Seagate unveils highest-density hard drive
Scotts Valley (CA) – A solid state disk (SSD) drive may be the sexiest mass storage device for notebooks and high-end PCs, but if it is about cheap storage the good old hard drive is still the way to go – and hard drive technology still has room to grow: Seagate today announced a new 3.5” drive that stores 500 GB on a single platter.
Just in time for CES, Seagate has begun shipments of its 12th generation 3.5” Barracuda hard drive, which continues to spin its platters at 7200 rpm. However, Seagate was able to increase the aereal storage densities of its platters, which reduces the number of disks and potentially power consumption as well.

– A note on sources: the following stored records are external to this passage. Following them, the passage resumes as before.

Calculated properties

r2SCAN predicts that Ge6 Pt11 [P-4m2] has a volume of 17 Å³/atom. r2SCAN+rVV10 gives Mg3 O12 Si4 [P-1] a volume of 12 Å³/atom. r2SCAN predicts that NaHf2N3 [P-3m1] has a volume of 13 Å³/atom. r2SCAN predicts that Ga1 Ge2 Hf2 Zn1 [Immm] has a volume of 17 Å³/atom. HSE06 gives Al15Ti8IrO40 [Pm] a volume of 10 Å³/atom. r2SCAN+rVV10 gives Ta3MoS8 [Cm] a volume of 19 Å³/atom. r2SCAN+rVV10 gives Br1 Cl2 In1 [Fddd] a volume of 28 Å³/atom. r2SCAN predicts that TaPd10Cu4 [C2/m] has a volume of 14 Å³/atom. r2SCAN gives Ni1 Pt2 Sn6 [I4/mmm] a volume of 22 Å³/atom. r2SCAN gives Rb4Sc14Se14S7 [C2/m] a volume of 25 Å³/atom. r2SCAN+rVV10 predicts that Bi1 Sc1 Zr1 [I4/mmm] has a volume of 24 Å³/atom. HSE06 gives Cu1 Ga1 S1 Te1 [Cc] a volume of 23 Å³/atom. r2SCAN gives Cd1 Cu2 Ge1 O4 [I-42m] a volume of 13 Å³/atom. r2SCAN+rVV10 predicts that Bi2 Mn4 O17 [P-1] has a volume of 14 Å³/atom. r2SCAN+rVV10 predicts that Cs2 Pt1 Te2 [C2/m] has a volume of 38 Å³/atom. r2SCAN predicts that C3 In2 Mn6 [P42/m] has a volume of 13 Å³/atom. r2SCAN predicts that C4 Nb5 [I4/m] has a volume of 12 Å³/atom. r2SCAN+rVV10 predicts that Al2 Cs1 Li1 S2 Te2 [C2/m] has a volume of 30 Å³/atom. r2SCAN+rVV10 predicts that F2 K1 Na1 [P63/mmc] has a volume of 15 Å³/atom. r2SCAN+rVV10 gives C5 Cs1 [Cmmm] a volume of 13 Å³/atom. r2SCAN+rVV10 gives Al3 In1 Te6 [P32] a volume of 33 Å³/atom. HSE06+D3 gives H1 In1 O1 S1 [Cmc21] a volume of 14 Å³/atom. r2SCAN gives Al12 Hf35 N25 [C2/m] a volume of 14 Å³/atom. r2SCAN+rVV10 predicts that Ac4 Si3 [I-43d] has a volume of 33 Å³/atom.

We ran HSE06 on germanium dioxide in P2₁/c, no. 14 and found that its formation energy is -1.67 eV/atom. As measured, GeO2 (phase not stated) has a formation enthalpy of -580 kJ/mol (298 K).

When Cu₃Ni₃Te in C2/m, no. 12 is calculated with r2SCAN, the formation energy is -0.03 eV/atom.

Calculations on orthorhombic silica (SiO₂) in Ama2, no. 40 (-1% biaxial strain in the (100) plane) with GLLB-SC yield an electron effective mass m* of 0.59 m₀. In the lab, SiO2 (amorphous) shows an electron mass of 0.5 m_e (film, tunnelling effective mass, thermally grown thin oxide, Fowler-Nordheim tunnelling).
With revPBE, we obtain for a sheet of HfSnSeS3 (-0.8% uniaxial strain in its plane, at right angles to a shortest lattice vector) (remark: doubtful: the gap is so narrow that the bands may be inverted) an electron effective mass m* of 0.33 m₀.
Calculations on tetragonal CsHINa in P4mm, no. 99 with WC yield an electron effective mass m* of 0.41 m₀.
Calculations on BaPbZr2O6 in Pmm2 with DFT-PBE yield an electron effective mass m* of 0.65 m₀.
Calculations on monoclinic GeHfN₈Si₄ in Pm, no. 6 with GFN1-xTB (tight binding) (remark: doubtful) yield an electron effective mass m* of 6.88 m₀.
With revPBE+D3, we obtain for orthorhombic GeO₄Sn in Pmn2₁, no. 31 (+0.5% uniaxial strain along [100]) an electron effective mass m* of 0.17 m₀.
Calculations on rhombohedral BaN₂Ni₂O₈ in R-3, no. 148 with DFT-PBEsol yield an electron effective mass m* of 6.59 m₀.
Calculations on SrTiN2 in P4/nmm (at 20 GPa) with DFT-PBEsol (remark: doubtful) yield an electron effective mass m* of 0.15 m₀.
With DFT-PBEsol, we obtain for paraelectric lithium niobate (at 8 GPa) an electron effective mass m* of 0.59 m₀.
Calculations on rhombohedral Cl₃Cs₂I₃Tl₂ in R3m, no. 160 (-1% biaxial strain in the (0001) plane) with DFT-PBEsol yield an electron effective mass m* of 0.21 m₀.
Calculations on monoclinic Al₂Ga₂O₈Sn in C2/m, no. 12 (+3% uniaxial strain along [001], other dimensions held) with revPBE yield an electron effective mass m* of 0.30 m₀.
Calculations on Hf3ZrO8 in P-4m2 (+0.75% biaxial strain in the (100) plane) with DFT-PBEsol yield an electron effective mass m* of 0.96 m₀.
Calculations on YScAlN3 in Imm2 with DFT-PBE (remark: doubtful) yield an electron effective mass m* of 0.30 m₀.
Calculations on Ruddlesden–Popper Ba₃O₇Zr₂ with DFT-PBEsol yield an electron effective mass m* of 0.51 m₀.
With PBE+D3(BJ), we obtain for InGaS2 in R3m an electron effective mass m* of 0.16 m₀.
Calculations on rhombohedral BaO₆SrZr₂ in R3m, no. 160 with DFT-PBEsol (remark: doubtful) yield an electron effective mass m* of 0.58 m₀.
HfP2 in Pnma, no. 62 was studied in DFT-r2SCAN, where its average net Bader charge per Hf atom equals 1.85 e and its average net Bader charge per P atom equals -0.93 e.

DFT results

BaMnWO6 (P312) | HSE06 | enthalpy of formation -2.30 eV per atom
Ti5Pd2NiSi8 (Pm) | PBEsol | enthalpy of formation -0.62 eV per atom
Cu3Sn (I4/mmm) | MS-PBEl (remark: doubtful: it includes the strain energy of another functional's geometry) | enthalpy of formation 0.00 eV per atom [experimental value: Cu3Sn (ε): formation enthalpy = -31 kJ/mol, or -0.081 eV/atom (298 K)]
Ba4Si3Ge9 (Cm) | r2SCAN (remark: doubtful: it includes the strain energy of another functional's geometry) | enthalpy of formation -0.25 eV per atom
CoPdAu2Sn4 (C2/m) | WC (remark: doubtful: it includes the strain energy of another functional's geometry) | enthalpy of formation -0.19 eV per atom
Mg4Pt4Zn3In (P-43m) | SevenNet-l3i5 (machine-learned potential) | enthalpy of formation -0.54 eV per atom
Pt2Cu13 (P-1) | r2SCAN+SOC (remark: doubtful: it includes the strain energy of another functional's geometry) | enthalpy of formation -0.07 eV per atom
ScBi2SbSe6 (Cm), 2D sheet, 1 layer | PET-MAD-S 1.6+D3(BJ) (machine-learned potential) | enthalpy of formation -0.71 eV per atom
Ga5AsNSb3 (Cm) | BEEF-vdW (remark: doubtful: it includes the strain energy of another functional's geometry) | enthalpy of formation -0.05 eV per atom
BaZn2AlSn (I4mm) | PET-MAD-S 1.6 (machine-learned potential) | enthalpy of formation -0.36 eV per atom
Ga6Se5S (Cm) | r2SCAN+D3(BJ) | enthalpy of formation -0.70 eV per atom
LiTaCoGa (F-43m) | MACE-MPA-0 (machine-learned potential) | enthalpy of formation -0.27 eV per atom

Whereas the previous Barracuda generation used disks with a storage capacity of 320 – 375 GB, the new 7200.12 HD model increases the number to 500 GB per platter or a density of 329 Gb per square inch. That number is especially impressive if we remember than the industry believed that the natural storage density barrier would be about 100 Gb per square inch and even laser-assisted technologies would only reach to 250 Gb per square inch.
Seagate offers the new drives as 1-platter and 2-platter models providing up to 1 TB of storage, which is less than the maximum capacity of the 7200.11 drive that tops out at 1.5 TB (4 x 375 GB). At least in theory, the new platters would allow Seagate to come up with a 2 TB hard drive, which may be the case as soon as the company’s rivals are catching up with similar technology. There was no information on the power consumption of the drive, but we would expect the drive to consume less than the 4-platter 1.5 TB model and be in the range of the previous 2-platter 750 GB 7200.11 drive.
Seagate said that the new Barracudas are in production now and are offered in 500 GB, 750 GB, and 1 TB versions. The company did not disclose the suggested retail price of the drives.